But maybe there’s some other pitfall I’m not seeing.

That is exactly the situation that created this thread: compiling from the development tools which normally run in their own thread. This also applies to several other development tools such as the Eclipse based PDT and @oskardrums’s new sweep mode for Emacs.

Note that a use_module/1 is no guarantee as the module may already have been loaded, turning the use_module/1 into a no-op. Basically there is no way to modify flags globally and the only ways I can see is to verify and adjust the flags on demand, (cleaner) save/modify/restore the flags for the involved code or go for serious changes and make it possible to compile code in such a way that the arithmetic behavior is as required regardless of these flags.

-------------------------

Activity list.
1. Which ways of working around the flag problem does the writer of the forum excerpt above see? List them all.
2. According to the forum excerpt, why is a use_module/1 "no guarantee"?

Supplied material.
-------------------------

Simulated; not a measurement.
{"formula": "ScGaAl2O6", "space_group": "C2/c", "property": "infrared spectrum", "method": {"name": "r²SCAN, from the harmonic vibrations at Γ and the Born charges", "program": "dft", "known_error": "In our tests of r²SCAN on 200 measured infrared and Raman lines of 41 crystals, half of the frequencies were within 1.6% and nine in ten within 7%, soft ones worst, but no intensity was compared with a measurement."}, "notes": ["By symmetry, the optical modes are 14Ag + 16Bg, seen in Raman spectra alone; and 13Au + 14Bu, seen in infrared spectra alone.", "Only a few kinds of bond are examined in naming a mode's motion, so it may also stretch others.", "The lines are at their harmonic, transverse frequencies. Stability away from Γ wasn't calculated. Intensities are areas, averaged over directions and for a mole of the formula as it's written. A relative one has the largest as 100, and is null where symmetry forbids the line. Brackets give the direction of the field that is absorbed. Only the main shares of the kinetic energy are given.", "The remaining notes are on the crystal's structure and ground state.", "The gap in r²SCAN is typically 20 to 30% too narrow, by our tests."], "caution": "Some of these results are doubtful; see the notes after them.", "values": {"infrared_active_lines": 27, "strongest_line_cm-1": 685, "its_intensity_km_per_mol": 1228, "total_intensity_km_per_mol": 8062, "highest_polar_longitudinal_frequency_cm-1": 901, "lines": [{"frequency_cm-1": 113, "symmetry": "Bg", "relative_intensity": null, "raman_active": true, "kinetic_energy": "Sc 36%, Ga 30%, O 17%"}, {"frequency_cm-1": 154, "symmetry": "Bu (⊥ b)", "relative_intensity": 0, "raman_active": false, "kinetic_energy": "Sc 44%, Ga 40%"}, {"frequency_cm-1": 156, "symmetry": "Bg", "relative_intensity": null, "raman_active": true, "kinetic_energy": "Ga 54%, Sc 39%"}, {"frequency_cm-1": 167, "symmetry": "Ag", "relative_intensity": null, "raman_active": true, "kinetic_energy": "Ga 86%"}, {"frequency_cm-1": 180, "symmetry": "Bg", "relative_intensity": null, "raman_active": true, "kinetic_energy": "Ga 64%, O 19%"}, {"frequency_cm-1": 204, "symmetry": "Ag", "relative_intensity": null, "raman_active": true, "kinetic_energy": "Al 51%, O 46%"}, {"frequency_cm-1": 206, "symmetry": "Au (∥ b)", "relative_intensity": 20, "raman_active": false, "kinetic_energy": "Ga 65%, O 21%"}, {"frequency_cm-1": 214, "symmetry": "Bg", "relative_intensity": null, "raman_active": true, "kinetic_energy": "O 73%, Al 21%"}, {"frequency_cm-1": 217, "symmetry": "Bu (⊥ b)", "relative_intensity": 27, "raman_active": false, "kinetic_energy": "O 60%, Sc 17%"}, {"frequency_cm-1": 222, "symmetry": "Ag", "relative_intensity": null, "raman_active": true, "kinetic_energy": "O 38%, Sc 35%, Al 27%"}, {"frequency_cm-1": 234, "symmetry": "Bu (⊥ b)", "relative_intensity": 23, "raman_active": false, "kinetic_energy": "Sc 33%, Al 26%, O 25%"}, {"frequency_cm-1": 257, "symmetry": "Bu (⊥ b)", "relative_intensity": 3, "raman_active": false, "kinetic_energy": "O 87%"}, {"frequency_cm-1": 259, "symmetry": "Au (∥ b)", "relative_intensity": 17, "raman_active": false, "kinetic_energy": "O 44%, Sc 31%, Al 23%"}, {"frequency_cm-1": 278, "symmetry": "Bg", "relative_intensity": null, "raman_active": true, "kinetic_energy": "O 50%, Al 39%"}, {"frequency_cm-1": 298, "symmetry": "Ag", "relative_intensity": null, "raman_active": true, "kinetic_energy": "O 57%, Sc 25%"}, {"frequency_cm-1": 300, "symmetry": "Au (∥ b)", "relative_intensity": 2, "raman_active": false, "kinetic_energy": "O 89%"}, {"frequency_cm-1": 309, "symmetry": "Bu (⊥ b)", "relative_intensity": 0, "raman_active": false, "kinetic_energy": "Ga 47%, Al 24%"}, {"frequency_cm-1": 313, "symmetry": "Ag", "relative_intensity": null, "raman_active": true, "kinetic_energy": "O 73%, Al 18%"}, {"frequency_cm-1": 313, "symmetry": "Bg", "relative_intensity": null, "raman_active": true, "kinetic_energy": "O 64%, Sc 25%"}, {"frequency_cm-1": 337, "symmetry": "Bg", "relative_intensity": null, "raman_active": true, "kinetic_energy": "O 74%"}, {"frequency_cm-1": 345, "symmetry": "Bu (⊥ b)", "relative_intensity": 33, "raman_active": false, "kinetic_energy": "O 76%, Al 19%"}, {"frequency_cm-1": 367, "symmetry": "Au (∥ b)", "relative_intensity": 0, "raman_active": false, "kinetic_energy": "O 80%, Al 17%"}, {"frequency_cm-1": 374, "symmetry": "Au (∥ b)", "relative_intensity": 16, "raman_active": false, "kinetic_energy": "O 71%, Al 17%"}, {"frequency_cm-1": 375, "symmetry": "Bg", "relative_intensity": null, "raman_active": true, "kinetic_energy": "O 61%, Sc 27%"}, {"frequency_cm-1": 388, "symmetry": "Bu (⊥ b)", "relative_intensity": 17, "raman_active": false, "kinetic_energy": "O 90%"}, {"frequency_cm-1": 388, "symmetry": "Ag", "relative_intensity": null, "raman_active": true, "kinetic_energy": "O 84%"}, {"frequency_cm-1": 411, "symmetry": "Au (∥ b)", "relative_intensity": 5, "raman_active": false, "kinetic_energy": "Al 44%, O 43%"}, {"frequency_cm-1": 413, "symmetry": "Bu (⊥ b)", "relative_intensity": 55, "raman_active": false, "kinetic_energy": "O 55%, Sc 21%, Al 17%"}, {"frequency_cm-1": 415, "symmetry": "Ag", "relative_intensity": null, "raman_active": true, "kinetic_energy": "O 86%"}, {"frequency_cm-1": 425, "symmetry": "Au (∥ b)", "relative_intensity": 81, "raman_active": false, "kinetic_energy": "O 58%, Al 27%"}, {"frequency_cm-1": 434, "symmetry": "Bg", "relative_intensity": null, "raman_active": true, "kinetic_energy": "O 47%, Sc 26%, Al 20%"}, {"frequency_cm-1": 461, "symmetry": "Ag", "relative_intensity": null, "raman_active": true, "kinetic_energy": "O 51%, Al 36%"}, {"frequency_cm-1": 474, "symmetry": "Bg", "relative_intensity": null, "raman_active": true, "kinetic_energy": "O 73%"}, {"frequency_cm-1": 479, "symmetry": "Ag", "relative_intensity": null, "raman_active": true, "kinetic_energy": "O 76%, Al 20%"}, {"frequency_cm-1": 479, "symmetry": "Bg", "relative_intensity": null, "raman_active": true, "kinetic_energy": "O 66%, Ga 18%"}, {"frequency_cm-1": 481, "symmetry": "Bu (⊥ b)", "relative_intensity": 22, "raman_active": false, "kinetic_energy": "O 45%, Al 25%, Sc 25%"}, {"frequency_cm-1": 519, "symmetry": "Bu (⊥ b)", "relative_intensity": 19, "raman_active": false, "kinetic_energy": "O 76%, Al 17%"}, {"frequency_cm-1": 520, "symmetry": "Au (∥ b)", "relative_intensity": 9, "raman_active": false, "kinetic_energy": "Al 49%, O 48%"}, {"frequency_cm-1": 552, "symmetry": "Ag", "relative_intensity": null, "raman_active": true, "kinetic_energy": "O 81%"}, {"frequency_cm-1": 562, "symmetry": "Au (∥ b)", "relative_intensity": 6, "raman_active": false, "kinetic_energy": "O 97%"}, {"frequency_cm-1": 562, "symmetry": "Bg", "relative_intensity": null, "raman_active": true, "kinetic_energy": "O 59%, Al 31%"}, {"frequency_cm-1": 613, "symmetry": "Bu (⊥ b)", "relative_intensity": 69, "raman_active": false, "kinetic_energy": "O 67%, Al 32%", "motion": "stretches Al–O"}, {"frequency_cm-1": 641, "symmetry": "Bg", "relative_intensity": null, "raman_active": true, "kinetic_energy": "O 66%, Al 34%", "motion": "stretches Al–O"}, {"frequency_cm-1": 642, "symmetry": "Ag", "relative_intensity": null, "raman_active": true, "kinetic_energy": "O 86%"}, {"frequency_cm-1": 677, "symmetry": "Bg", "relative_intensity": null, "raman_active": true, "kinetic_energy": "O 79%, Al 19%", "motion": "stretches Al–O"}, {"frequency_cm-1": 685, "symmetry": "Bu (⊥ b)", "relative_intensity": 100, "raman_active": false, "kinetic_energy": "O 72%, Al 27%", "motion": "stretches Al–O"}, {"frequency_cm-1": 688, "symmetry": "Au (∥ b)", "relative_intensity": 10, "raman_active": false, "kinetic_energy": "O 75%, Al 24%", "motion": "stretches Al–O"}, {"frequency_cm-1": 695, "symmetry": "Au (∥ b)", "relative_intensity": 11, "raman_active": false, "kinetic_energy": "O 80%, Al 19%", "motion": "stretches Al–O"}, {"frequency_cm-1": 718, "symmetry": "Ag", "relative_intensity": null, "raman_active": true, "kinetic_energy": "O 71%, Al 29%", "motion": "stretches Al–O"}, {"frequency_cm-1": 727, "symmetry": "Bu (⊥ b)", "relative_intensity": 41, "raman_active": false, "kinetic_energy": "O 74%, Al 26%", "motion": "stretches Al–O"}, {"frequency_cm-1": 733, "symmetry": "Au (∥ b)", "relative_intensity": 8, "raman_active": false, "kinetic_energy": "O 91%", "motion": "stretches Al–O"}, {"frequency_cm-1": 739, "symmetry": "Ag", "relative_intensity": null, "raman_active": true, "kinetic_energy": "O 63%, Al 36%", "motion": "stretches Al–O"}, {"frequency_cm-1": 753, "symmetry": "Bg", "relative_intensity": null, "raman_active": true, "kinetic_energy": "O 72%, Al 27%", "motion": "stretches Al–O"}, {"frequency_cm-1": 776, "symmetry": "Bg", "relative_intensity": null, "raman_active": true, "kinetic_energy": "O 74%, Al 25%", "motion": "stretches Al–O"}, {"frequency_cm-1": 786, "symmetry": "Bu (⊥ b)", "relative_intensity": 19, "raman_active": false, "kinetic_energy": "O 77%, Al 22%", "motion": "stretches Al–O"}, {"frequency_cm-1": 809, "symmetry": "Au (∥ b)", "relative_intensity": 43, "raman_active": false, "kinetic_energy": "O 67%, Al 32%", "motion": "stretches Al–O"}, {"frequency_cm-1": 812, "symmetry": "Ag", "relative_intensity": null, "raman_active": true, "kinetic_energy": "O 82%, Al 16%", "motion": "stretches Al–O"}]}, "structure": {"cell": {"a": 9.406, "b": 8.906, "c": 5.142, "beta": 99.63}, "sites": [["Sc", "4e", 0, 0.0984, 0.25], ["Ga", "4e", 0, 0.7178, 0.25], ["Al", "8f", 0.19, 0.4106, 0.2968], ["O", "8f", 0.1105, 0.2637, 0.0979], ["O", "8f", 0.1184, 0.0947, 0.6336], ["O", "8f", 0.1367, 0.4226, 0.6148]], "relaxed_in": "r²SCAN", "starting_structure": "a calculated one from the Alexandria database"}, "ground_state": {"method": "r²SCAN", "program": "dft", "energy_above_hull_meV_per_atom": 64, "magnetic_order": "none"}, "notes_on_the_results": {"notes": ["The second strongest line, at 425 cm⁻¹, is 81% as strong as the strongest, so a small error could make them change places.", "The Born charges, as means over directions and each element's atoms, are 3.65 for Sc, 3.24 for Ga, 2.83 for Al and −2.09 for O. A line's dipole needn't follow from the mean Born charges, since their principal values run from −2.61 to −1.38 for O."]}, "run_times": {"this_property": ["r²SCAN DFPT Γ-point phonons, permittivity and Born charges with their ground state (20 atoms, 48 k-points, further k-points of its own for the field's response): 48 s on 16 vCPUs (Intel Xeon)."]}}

-------------------------

Responses by task.
1.
- Verify and adjust the flags on demand.
- Save, modify and restore the flags for the involved code.
- Go for serious changes and make it possible to compile code so that the arithmetic behavior is as required regardless of the flags.

2. The module may already have been loaded, which turns the use_module/1 into a no-op.